The <Literal> rule can contain either a  Number  or String   terminal. As a result of this definition, a <Value> can contain an Identifier, Number or String.

Rules can also be recursively defined. The following rule defines a series of one or more Identifiers.

<Identifiers> ::= Identifier <Identifiers>
                | Identifier

Extended BNF

There is another version of BNF called Extended BNF, or EBNF (ISO/IEC 14977), for short. This variant was originally developed by Niklaus Wirth to define the syntax for the Pascal Programming Language. The notation was designed to simplify the notation of BNF by allowing the developer to use special notation for defining lists and optional sets of symbols.

Variations between different versions of EBNF exist, but most use similar notation. Square brackets "[ ... ]" are used to denote optional elements of a rule. Elements of a rule can also be grouped together using braces "{ ... }" which denotes a repetition of zero to infinity. Symbols can also be grouped using parenthesis "( ... )" and followed by a Kleene closure. In this case, the semantics are identical to those used in Regular Expressions.
********************
* [Prompt]: According to the text on BNF and Extended BNF, what are square brackets used to denote?

* [Data excerpts]:
********************
Calculated properties

| crystal | space group | system | observed | functional | remark | result |
|---|---|---|---|---|---|---|
| MgMn4S6 | R-3 | - | - | DFT-PBEsol | - | density of electronic states g(E) within roughly 0.4 eV on either side of the Fermi level 0.554 states/eV per atom; spin polarisation near the Fermi level -2.45 %; maximum atom-resolved spin moment 3.117 Bohr magnetons |
| CdCoO2 | R3m | - | - | MACE-MPA-0 (machine-learned potential) | not the ground state; without LO-TO splitting | highest optical phonon frequency at Γ 513 cm^-1 |
| hexagonal Ba2H3NO6 | P-62m | (0001) plane strained biaxially by +3.6%, remaining dimensions unchanged | - | DFT-PBEsol | - | theoretical band gap Eg 2.96 eV |
| Sc2CaTiO6 | R3 | - | - | SevenNet-l3i5 (machine-learned potential) | - | softest optical mode frequency at q = 0 (negative if unstable) 153.2 cm^-1 |
| tetragonal barium copper zirconium oxide (BaCuZrO4) | I4mm | - | - | DFT-r2SCAN | doubtful: it includes the strain energy of another functional's geometry | ΔHf -2.52 eV atom⁻¹ |
| monoclinic ordered Ca0.5Ba0.5O2 | P2_1/c | - | - | MACE-MPA-0+D3(BJ) (machine-learned potential) | - | G_Hill 29.79 GPa; VRH-averaged elastic modulus E 80.39 GPa; maximum zone-centre vibrational frequency of the computational cell 907.9 cm^-1; Poisson's ratio νH in the Hill approximation 0.349; longitudinal acoustic velocity (polycrystalline average) 5.443 km s⁻¹; transverse wave speed cT in a polycrystalline solid 2.620 km s⁻¹ |
| cubic arsenic (As) | Pm-3m | - | - | LAK | - | density of electronic states g(E) within roughly 0.2 eV on either side of the Fermi level 0.386 states/eV per atom; average band velocity magnitude at EF 16.80 10⁵ m/s |
| orthorhombic manganese zinc tin oxide (MnZnSnO4) | Pnma | - | - | PBE+U | - | magnetization M 0.00 μB per atom |
| tetragonal H2KN | I-4 | under 2 GPa | H2KN (P21/m) at ambient pressure: volume = 13.86 Å³/atom (diffraction) | DFT-PBEsol | - | atomic volume 15.9 Å³ per atom |
| Cd2HgTe3 | C222 | - | - | Stillinger-Weber (force field) | - | atomic volume 33.9 Å³ per atom |
| anatase (titanium dioxide) | - | (100) plane strained biaxially by -3%, remaining dimensions unchanged | unstrained TiO2 (anatase, I41/amd): highest zone-centre phonon = 639 cm⁻¹ (powder, Raman) | Buckingham (force field) | without LO-TO splitting | highest optical phonon frequency at Γ 985 cm^-1 |
| monoclinic rubidium lithium nickel fluoride (Rb2LiNi3F12) | C2/m | - | - | PBE+U | - | a-axis lattice constant 12.00 Å; lattice parameter b 7.229 Å; c-axis length 7.018 Å; conventional unit-cell parameter β 122.8 ° |
| cubic YCu intermetallic | Pm-3m | - | a = 3.476 Å | DFT-PBEsol | - | a-axis lattice constant 3.425 Å; crystal density 6.302 g/cc; average nearest-neighbor distance 2.966 Å; shortest Cu–neighbor distance in the first coordination shell 2.966 Å; maximum distance from Cu to its first-shell neighbors 2.966 Å |
| trigonal gallium aluminum nitride (Ga2AlN3) | P3m1 | under 3 GPa | - | PW91 | - | harmonic average of the effective mass of holes over crystal directions 0.621 m0 |
| hexagonal ordered AlSe0.5S0.5 | P-6m2 | +1.6% isotropic strain within the (0001) plane | - | HSE06@PBE | - | theoretical minimum direct band gap 2.907 eV |
| monoclinic ordered In0.125Ga0.875P0.625As0.375 | Cm | +2% uniaxial strain parallel to [010] | - | GFN1-xTB (tight binding) | - | atomic volume 23.4 Å³ per atom |
| WMo2VTe8 | Pm | - | - | PBE+D3(BJ) | - | ΔHf -0.23 eV atom⁻¹ |
| tetragonal CCd4F4 | I4/mmm | - | - | SevenNet-l3i5 (machine-learned potential) | - | softest optical mode frequency at q = 0 (negative if unstable) -52.73 cm^-1 |
| cubic AuIn3 intermetallic | Pm-3n | - | - | optB88-vdW | - | atomic volume 25.2 Å³ per atom |
| tetragonal ordered Sc0.5Al0.5N | P4/mmm | under 9 GPa | - | DFT-PBE | - | atomic volume 9.8 Å³ per atom |
| monoclinic tantalum tungsten sulfide (TaW3S8) | Cm | -2% isotropic strain within the (100) plane | - | DFT-PBE | doubtful | density of electronic states g(E) within roughly 0.4 eV on either side of the Fermi level 0.241 states/eV per atom |
| trigonal ordered Cs0.5Na0.5I | P-3m1 | - | - | MACE-MPA-0 (machine-learned potential) | - | softest optical mode frequency at q = 0 (negative if unstable) 42.25 cm^-1 |
| rhombohedral PtAu intermetallic | R-3m | - | - | DFT-PBE | - | density of electronic states g(E) within roughly 0.4 eV on either side of the Fermi level 0.628 states/eV per atom |
| tetragonal B2Mo5Si | I4/mcm | - | volume = 12.47 Å³/atom (diffraction) | PET-MAD-S 1.6 (machine-learned potential) | - | atomic volume 12.6 Å³ per atom |
| rock salt aluminum nitride | - | -1% isotropic strain within the (001) plane | AlN (F-43m): highest zone-centre phonon = 646 cm⁻¹ (film, infrared spectroscopic ellipsometry) | PET-MAD-S 1.6+D3(BJ) (machine-learned potential) | without LO-TO splitting | highest optical phonon frequency at Γ 510 cm^-1 |
| trigonal CN2V6 | P312 | - | - | PET-MAD-S 1.6 (machine-learned potential) | - | compression modulus 252 GPa |
| 2H-barium manganite | P6_3/mmc | AFM, alternating (0001) planes | - | DFT-PBEsol | - | magnetization M 0.00 μB per atom |
| KTl2AsO4 | I-42m | - | - | DFT-PBEsol | without LO-TO splitting | highest optical phonon frequency at Γ 747 cm^-1 |
| hexagonal lithium gallate (LiGaO2) | P6_3/mmc | - | - | DFT-r2SCAN | - | ΔHf -1.97 eV atom⁻¹ |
********************
* [Problem solution]: Optional elements of a rule.